For some reason, I’ve never been able to keep up with gloves, umbrellas or sunglasses. Like a puppy who escapes every enclosure, they wander away from my car, purse and house. One day here, the next day gone. Poof! Just like that. The latest example of Glove Loss has me wondering whether I might have a poltergeist living with me. The alternative is even scarier than that.
I’m partial to the Isotoner brand for my “nice” gloves, or those that I don’t wear to the barn. I had a nice pair of black Isotoner driving gloves a few years ago, but the left hand took legs and walked off. As everyone knows, you never throw out the other one. The mate might turn up one day, or you might buy another pair just like them. In theory, the next single glove you lost would fit the other hand, and you’d have a pair because you had kept the first. In practice, however, you end up with two left - or two right-hand gloves. Works the same with socks and earrings.
A few years ago, a friend gave me another pair of black Isotoners for Christmas. They were a little thicker than my “original” pair, so not quite as dressy, but I really liked them. Last fall I managed to lose that Gift Pair. But the circumstances are quite mysterious.
Spotting them in the passenger seat of my car one day, I decided to put them in my purse before they fell out of the car unnoticed and got chewed up by one of my dogs. (It happened to my good sunglasses.) A few days later, I got to ruminating on the way things fall out of my purse, so I put them in the shoe-box-turned-glove-box on my coat-closet shelf. But a few days later, when I went to get them, one of them was missing. Not the pair mind you, just one of them. Or so I thought.
I did a thorough search of all of my coat and jacket pockets, the kitchen table where I dump stuff when I come into the house, the shelf that holds the shoe box and my car. I concluded that it must have fallen into the dark, mysterious depths of my coat closet when I tossed them into the shoe box.

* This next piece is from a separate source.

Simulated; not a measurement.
{"formula": "LaScTcO6", "space_group": "C2", "property": "relaxed structure and formation energy", "method": {"name": "r²SCAN", "program": "dft", "known_error": "On oxides and halides in our tests, it missed measured formation enthalpies by 0.07 eV per atom and volumes by 1% on average. Its competing phases and elements may have used any of our builds. Put on one zero, their energies agreed within 0.13 meV per atom in nine of ten, but about one magnetic run in fifty ended in another state."}, "notes": ["A learned potential took the relaxation's first steps, and DFT finished it. No distortion of lower symmetry was looked for, except any that an order of spins or orbitals brings, so the crystal may be unstable against one.", "The hull is built from a list of measured and predicted phases of these elements, in the same method. Most of those were relaxed by a learned potential and then loosely by DFT, which in a few left the potential's cell as it was.", "In our tests the cohesive energies of 22 transition metals missed by 0.4 eV per atom on average, and a compound carries its elements' errors in proportion.", "The density takes Tc's mass number as 98.", "A label such as La1 counts that element's sites, in the structure's order.", "Our list of phases has no other structure of this formula, so none was compared.", "Technetium has no stable isotope, so this crystal is radioactive.", "r²SCAN can choose the wrong magnetic order, or give one to a crystal that really has none."], "caution": "Some of these results are doubtful; see the notes after them.", "values": {"formation_energy_eV_per_atom": -2.79, "energy_above_hull_meV_per_atom": 68, "cohesive_energy_eV_per_atom": 6.26, "band_gap_eV": 0.32, "gap_is_direct": false, "least_direct_gap_eV": 0.35, "density_g_per_cm3": 5.21, "volume_Å3_per_atom": 13.37, "magnetic_order": "ferromagnetic", "kind_of_order_is_decided_in_this_method": true, "net_moment_μB_per_formula_unit": 1.0, "dimensions_of_bonding": 3, "is_polar": true, "nearest_neighbours_Å": {"Tc–O": 1.79, "Sc–O": 2.04, "La–O": 2.38}, "neighbours": {"La1": "8 O at 2.38 to 2.73 Å", "La2": "8 O at 2.43 to 2.74 Å", "Sc": "6 O at 2.04 to 2.19 Å [ScO₆ octahedron, angles 74 to 106°]", "Tc": "6 O at 1.79 to 2.04 Å [TcO₆ octahedron, uneven bonds, angles 80 to 103°]", "O1": "1 Tc at 2.04 Å, 1 Sc at 2.06 Å (Tc–O–Sc 97°) and 2 La at 2.50 and 2.55 Å", "O2, O4 and O6": "1 Tc at 1.79 to 1.93 Å, 1 Sc at 2.06 to 2.19 Å (Tc–O–Sc 98 to 101°) and 1 La at 2.49 to 2.73 Å", "O3": "1 Tc at 2.01 Å, 1 Sc at 2.08 Å (Tc–O–Sc 98°) and 2 La at 2.38 and 2.74 Å", "O5": "1 Tc at 1.91 Å, 1 Sc at 2.04 Å (Tc–O–Sc 100°) and 1 La at 2.43 Å"}, "shortest_distances_of_other_pairs_Å": {"Sc–Tc": 3.02, "La–Tc": 3.55, "La–Sc": 3.59}, "lowest_mixture_of_other_formulas": [{"formula": "La2Tc2O9", "space_group": "P-1", "share_of_atoms": 0.722, "formation_energy_eV_per_atom": -2.473, "structure_is_by_analogy": true}, {"formula": "Sc2O3", "space_group": "Ia-3", "share_of_atoms": 0.278, "formation_energy_eV_per_atom": -3.857, "structure_is_from": "the Materials Project"}], "energy_above_that_mixture_meV_per_atom": 68}, "structure": {"cell": {"a": 11.208, "b": 8.887, "c": 5.362, "beta": 115.71}, "sites": [["La", "2a", 0, 0, 0], ["La", "2b", 0, 0.3614, 0.5], ["Sc", "4c", 0.2341, 0.5888, 0.1779], ["Tc", "4c", 0.2341, 0.7577, 0.68], ["O", "4c", 0.1356, 0.2099, 0.922], ["O", "4c", 0.1365, 0.7616, 0.3138], ["O", "4c", 0.1403, 0.1324, 0.4087], ["O", "4c", 0.1421, 0.5926, 0.7521], ["O", "4c", 0.1436, 0.4163, 0.2781], ["O", "4c", 0.1489, 0.8977, 0.8068]], "relaxed_in": "r²SCAN", "before_relaxation": {"source": "a calculated one from the Alexandria database", "space_group": "P312", "cell": {"a": 5.323, "c": 5.171}, "sites": [["La", "1a", 0, 0, 0], ["Sc", "1d", "1/3", "2/3", 0.5], ["Tc", "1f", "2/3", "1/3", 0.5], ["O", "6l", 0.3751, 0.0234, 0.7116]]}}, "notes_on_the_results": {"notes": ["The crystal's relaxation began in space group P312 with 9 atoms in the primitive cell, and didn't keep that symmetry.", "Through its 8 O, each La shares edges with 2 La, 2 Sc and 2 Tc, and corners with 4 Sc and 4 Tc. Through its 6 O, Sc shares edges with 2 La and 3 Tc, and corners with 4 La. Through its 6 O, Tc shares edges with 2 La and 3 Sc, and corners with 4 La.", "The formation energy is relative to double hcp La, hcp Sc (ferromagnetic in r²SCAN, unlike the real metal; the moments lower that metal by about 40 meV per Sc atom), hcp Tc and O₂ molecules.", "The band gap is indirect, from the zone-boundary point k = (0.5, 0.5, 0) to a point near k = (0, 0.61, 0). Both edges of the gap belong to the majority spin. The least direct gap within one spin lies at a point near k = (0.43, 0, −0.15). Here k is in the reciprocal axes of the conventional cell.", "Without a U, the gap in r²SCAN of a compound with moments on an open d shell can be several times too narrow."]}, "run_times": {"relaxation_and_ground_state": ["The learned potential PET-MAD, first guess at the structure, which DFT may not use (9 atoms): 14 s on 4 vCPUs (AMD EPYC).", "r²SCAN single point, 10 runs (9 atoms): from 14 s (81 k-points, spin-polarised) to 39 s (384 k-points, spin-polarised, light settings) on 4 vCPUs (Intel Xeon), summing to 4.7 min.", "r²SCAN single point, 12 runs (spin-polarised): from 15 s (18 atoms, 150 k-points, light settings) to 4.8 min (36 atoms, 384 k-points) on 16 vCPUs, summing to 18 min.", "r²SCAN relaxation, 5 runs (spin-polarised): from 16 s (9 atoms, 300 k-points, 2 steps) to 3.0 min (36 atoms, 45 k-points, 23 steps) on 16 vCPUs (Intel Xeon), summing to 7.1 min.", "r²SCAN single point with band energies, 3 runs (18 atoms, 175 k-points, spin-polarised): from 39 s (bands at 26 k-points) to 60 s (bands at 85 k-points) on 16 vCPUs (Intel Xeon), summing to 2.5 min.", "Together these used 7.6 vCPU-hours."]}}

But I didn’t feel like tackling the job of a closet search, not knowing what kind of dust monsters I might find hidden there.
So, I bought another pair of Isotoners during the Christmas holidays. They weren’t anything like the Lone Survivor, being thicker and black-and-gray in color. I tried to put the missing glove out of my mind. Imagine my surprise a couple of weekends ago when I was digging around in the canvas bag in which I carry my Sunday Bible and Sunday school lesson book and found a pair of black Isotoner gloves at the bottom. They were as unfamiliar to me as a foreign language. I had no idea how they got there, either. “These can’t be mine,” I thought. “This is a whole pair and I’m missing only half a pair. Besides, they’re thicker than the Lone Survivor.” When I went to my shoe box to put them away, however, I realized that the Lone Survivor was actually the original Isotoner I had held onto for years hoping its mate would return. I had mistakenly thought of it as the missing mate to the Gift Pair I’d received.
I had been so sure of tossing the Gift Pair into the shoe box I would have staked my life on it. I had a picture of the scene embedded in my mind, clear as a Windexed-window. Only that picture showed a thin pair of Gift Gloves like the Lone Survivor.
I pondered all of this for a while, and finally came to the conclusion that I had, indeed, put away the thicker gloves, then took them out again and wore them to church and put them in my Church Bag. Not only do I have no recollection of that action, I have no idea why I transposed the identity of my Missing Pair to that of the Lone Survivor.
The only thing worse than losing gloves, umbrellas and sunglasses is losing your mind.